BEGIN Selected excerpt

Cluster computing

Sunday, July 1, 2018

#codingexercise
Problem: Find the minimum number of steps to reach the end where each element represents the max number of steps that can be made forward from that element.
Solution:
int GetMinJumps(List<int> A, int start, int end)
{
int min = Integer.MaxValue;

if (start==end) return 0;
if (A[start] == 0) return min;

// the next pick is to the right with the min cost
for (int i = start+1; i<= end; i++)
{
if (i > start + A[start]) continue;
int jumps = GetMinJumps(A, i, end);
if (jumps != Integer.MaxValue && jumps + 1 < min) {
min = jumps + 1;
}

return min;
}

Saturday, June 30, 2018

#codingexercise

Problem: Given two container measurements of a and b used to distribute a commodity with a total quantity of d to n customers , determine the maximum number of customers who can be satisfied with their individual requirements of a and b

Solution: use a greedy strategy to take the increasing order aggregated demands of a and b together for each person which helps us maximize the customer count

List<int> GetSatisfiedCustomers(List<Tuple<int,int>> demands, int d)

{

assert(demands != null);

assert(demands.Count() > 0);

assert (d > 0);

Converter<Tuple<int,int>, Tuple<int,int>> converter =

(item,index) => {

return new Tuple<int, int> ( item.first*a+item.second*b, index );

};

var aggregated = demands.ConvertAll<Tuple<int,int>>(converter).ToList();

aggregated.sort(); // by aggregated demand

var customers = new List<int>();

aggregated.ForEach( demandByPerson => {

if (demandByPerson.First > d) {

d -= demandByPerson.First;

customers.Add(demandByPerson.Second);

}

});

return customers;

}

The above method merely tries to represent the individual demand of the users in unit measurements and then sort them in the increasing order. With the help of the increasing numbers for the demands, we are now able to include as many customers as we can.

END Selected excerpt

• Exercise instructions:
Using the cluster computing blog text, answer these short questions.
(a) What value does GetMinJumps return when start equals end?
(b) Under which date does the problem about two container measurements appear?
(c) In what order does the closing paragraph say the individual demands are sorted?

BEGIN Recorded information

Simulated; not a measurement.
{"formula": "Li4MnNb2WO12", "space_group": "P1", "property": "magnetic ordering temperature, exchange couplings and magnons", "method": {"name": "r²SCAN+U (U = 1.7 eV on Mn and 3 eV on W) fit to collinear orders' energies, with a classical Monte Carlo", "program": "The DFT code and UppASD 6.0.2", "known_error": "On oxides and fluorides with a U it was mostly too low, and came within a quarter of the measured ordering temperature for 7 of 9 in our first test but only 1 of 11 in a second, where it gave 0.1 to 2 times the measured one, and it was far too high for a ferromagnetic iodide."}, "notes": ["The couplings are from the energies of collinear orders, with the relaxed crystal held. 14 runs were made, in cells of up to 40 atoms. The k-meshes have 24 to 36 points.", "The magnons are from linear spin-wave theory without anisotropy.", "The Curie–Weiss temperature is much rougher than an ordering temperature, and can have the wrong sign where couplings compete.", "A coupling's neighbours are the number of such pairs that an atom of its first site has, on average.", "With the same couplings, quantum spins S would have mean-field and Curie–Weiss temperatures (S + 1)/S times as large as these classical ones.", "With a U the couplings and magnons may still be too strong. Classical spins order too low, which can hide that in the temperature.", "The values leave out spin–orbit coupling.", "The remaining notes are on the crystal's structure and ground state.", "In our tests on oxides, the gap in r²SCAN with a U missed measured ones by 0.5 eV on average, and was about as often too wide as too narrow.", "r²SCAN+U can choose the wrong magnetic order, or give one to a crystal that really has none."], "caution": "Some of these results are doubtful; see the notes after them.", "values": {"neel_temperature_K": 10, "mean_field_temperature_K": 16, "curie_weiss_temperature_K": -7.5, "model_keeps_the_order": true, "magnon_bandwidth_meV": 3.4, "fastest_magnon_speed_km_per_s": 1.6, "slowest_magnon_speed_km_per_s": 0.69, "mean_spins_with_what_they_induce_μB": {"Mn": 3.0}, "chief_couplings": [{"pair": "Mn–Mn", "distance_Å": 5.06, "neighbours": 2, "spins": "opposed", "J_meV": -0.85}, {"pair": "Mn–Mn", "distance_Å": 5.4, "neighbours": 2, "spins": "opposed", "J_meV": -0.65}, {"pair": "Mn–Mn", "distance_Å": 7.37, "neighbours": 2, "spins": "parallel", "J_meV": 0.38}, {"pair": "Mn–Mn", "distance_Å": 7.39, "neighbours": 2, "spins": "parallel", "J_meV": 0.14}]}, "structure": {"cell": {"a": 5.058, "b": 5.403, "c": 7.388, "alpha": 95.08, "beta": 90.04, "gamma": 90.44}, "sites": [["Li", "1a", 0, 0, 0], ["Li", "1a", 0.0057, 0.9917, 0.4639], ["Li", "1a", 0.4979, 0.5412, -0.0106], ["Li", "1a", 0.5077, 0.6668, 0.3862], ["Mn", "1a", 0.0022, 0.598, 0.1856], ["Nb", "1a", -0.0005, 0.5566, 0.6846], ["Nb", "1a", 0.5112, 0.1131, 0.2063], ["W", "1a", 0.5069, 0.0752, 0.7044], ["O", "1a", 0.1166, 0.6081, 0.9345], ["O", "1a", 0.1998, 0.8983, 0.2422], ["O", "1a", 0.1881, 0.2691, 0.6188], ["O", "1a", 0.31, 0.416, 0.2355], ["O", "1a", 0.3173, 0.7936, 0.6205], ["O", "1a", 0.37, 0.099, 0.9322], ["O", "1a", 0.6306, 0.0969, 0.4495], ["O", "1a", 0.6705, 0.4084, 0.7497], ["O", "1a", 0.7064, 0.7954, 0.1307], ["O", "1a", 0.8098, 0.2999, 0.123], ["O", "1a", 0.8118, 0.919, 0.7509], ["O", "1a", 0.8891, 0.6153, 0.4342]], "relaxed_in": "r²SCAN+U (U = 1.7 eV on Mn and 3 eV on W)", "starting_structure": "a calculated one from the Materials Project"}, "ground_state": {"method": "r²SCAN+U", "program": "dft", "energy_above_hull_meV_per_atom": 43, "magnetic_order": "antiferromagnetic"}, "notes_on_the_results": {"notes": ["They are fitted to E = −Σ J e·e over pairs of unit vectors, so a positive J favours parallel spins. There are 6 couplings, out to 9.0 Å, which take in those of longer bonds. Of the couplings, 2 are too small to tell from none, and taken as none. The fit has no separate term for 2 bonds within that reach, the shortest at 7.43 Å, so their couplings are either missing or taken in by others. The fit misses the energies by 0.04 meV per spin, where those energies span 3.3 meV per spin. So large a misfit could hide weak couplings that matter, so the results are rough.", "All of one atom's couplings add up to: Mn +4.06 meV. In such a sum each counts as positive where it favours this order. In the model, parallel spins lie 3.0 meV per spin above this order, with the structure held.", "In the model this order is stable against every small turn, so no spiral, canting or other order lies lower.", "The remaining notes are on the crystal's structure and ground state.", "The crystal's relaxation moved far from the starting structure."]}, "run_times": {"this_property": ["r²SCAN+U single point, 14 runs (40 atoms, spin-polarised): from 23 s (24 k-points) to 54 s (30 k-points) on 16 vCPUs (Intel Xeon), summing to 8.9 min.", "UppASD, classical Heisenberg Monte Carlo temperature scan with the model's ground state and spin waves (2 spins and 8 couplings per cell, supercells of some thousands of spins): 22 s on 16 vCPUs (AMD EPYC).", "Together these used 2.5 vCPU-hours."]}}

END Recorded information

• Result below:
(a) 0
(b) Saturday, June 30, 2018
(c) Increasing order